Importantly, she says, "attention blindness" as she calls it, "is key to everything we do as individuals, from how we work in groups to what we value in our institutions, in our classrooms, at work, and in ourselves ... [and] because of attention blindness, we often arrive at a standstill when it comes to tackling important issues, not because the other side is wrong but because both sides are precisely right in what they see but neither can serer what the other side does."
What Dr. Davidson started turned out to be a tsunami in the use of technology in education. Today we know a lot more about how kids learn and what we need to do to reinvent the curriculum.
Yet, we persist on the standard lecturing method -- mouth-to-ear approach -- and expect kids to listen and learn. And why do we still pump our young folks with Adderall -- it works sometimes I guess -- if what they really need is a curriculum that is engaging?

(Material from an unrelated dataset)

Computed values

ordered In0.5Ga0.5S in P3m1, no. 156 by PBE+D3(BJ) => formation energy -0.62 eV/atom
Ru2N in R-3m, no. 166 by GGA-PBEsol => formation energy 0.43 eV/atom
ZnNa6Ge2 in C2/m, no. 12 by PBEsol+D3(BJ) (remark: doubtful: it includes the strain energy of another functional's geometry) => formation energy -0.10 eV/atom
rock-salt lanthanum monotelluride in Fm-3m, no. 225 by GGA-PBE => formation energy -1.59 eV/atom; vs experiment: formation enthalpy -279.2 kJ/mol (298 K, Knudsen effusion mass spectrometry)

Part of the problem is a failure of imagination. The world has changed. K-12 and universities must change, too.
We need to seriously rethink the curriculum, and reinvent education, perhaps starting with the University.

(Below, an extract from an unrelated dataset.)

MgCoO2 (P3m1, no. 156) / rigid-ion Morse (force field) (remark: not the ground state) / shear modulus (Hill average) 31.41 GPa / Young's modulus (Hill average) 86.52 GPa / elastic constant C11 170.6 GPa / elastic constant C12 111.3 GPa / elastic constant C13 98.67 GPa / elastic constant C33 124.0 GPa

Calculated properties

crystal; symmetry; theory; calculated VBM–CBM gap [eV]
triclinic Rb₂U₃O₈(IO₃)₄; P1̄, #2; r2SCAN meta-GGA; 2.36
triclinic Cu₃SeI; P1, #1; HSE06 hybrid DFT; 1.28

For starters, we ought to be asking: What do our graduates need to know and why in this new global technology driven world? The university majors that exist today are not necessarily job related.

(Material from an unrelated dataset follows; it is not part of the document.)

Calculated properties

Within GW (G₀W₀@HSE06), Li$_2$TlAsCl$_6$ (R$\bar{3}$) is found to have a theoretical bandgap of 4.81 eV.

Within HSE06+D3(BJ), SnPt$_2$Se$_6$ (P$\bar{3}$m1) (+1% biaxial strain in the (0001) plane) is found to have a theoretical bandgap of 0.00 eV.

Within PBEsol, Na2Rh (Fm-3m) is found to have a DOS near E$_F$ (about ±0.2 eV) of 2.079 states/eV per atom, a Fermi-surface average of v$_F$ of 1.193 10⁵ m/s, a near-E$_F$ spin polarization of -71.10 %, an elastic stiffness coefficient c$_{11}$ of 20.74 GPa, an elastic stiffness coefficient c$_{12}$ of 14.22 GPa and an elastic stiffness coefficient c$_{44}$ of -3.56 GPa.

Ba$_2$Sr$_2$SSe$_3$ (Pmmm) was studied in r2SCAN+D3(BJ)-ATM, where its enthalpy of formation equals -2.41 eV/atom.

More importantly, a diploma or degree of any kind is no guarantee of a job. What is important is that young people "learn how to learn" (acquire genuine thinking skills) in and, if possible, find out what they can be passionate about.
With the proliferation of the Internet, the computerization of news archives and libraries available on the World Wide Web, literally thousands of references are available at the click of a mouse. The challenge today is not acquiring information; it is determining which information is relevant.
In an age where we are discovering that everything is connected to everything else, what we really need to do is create the interdisciplinary curriculum that emphasizes the new economy, the role of technology and the spirit of enterprise -- specifically creativity and innovation. And use the technology of our age to do so.
A fact of life in the 21st century is that technology has moved faster than anyone imagined.
Unless we use technology to reinvent our current systems of education, we all will suffer as more and more people are left behind the learning curve, and left behind the mainstream of world economic development.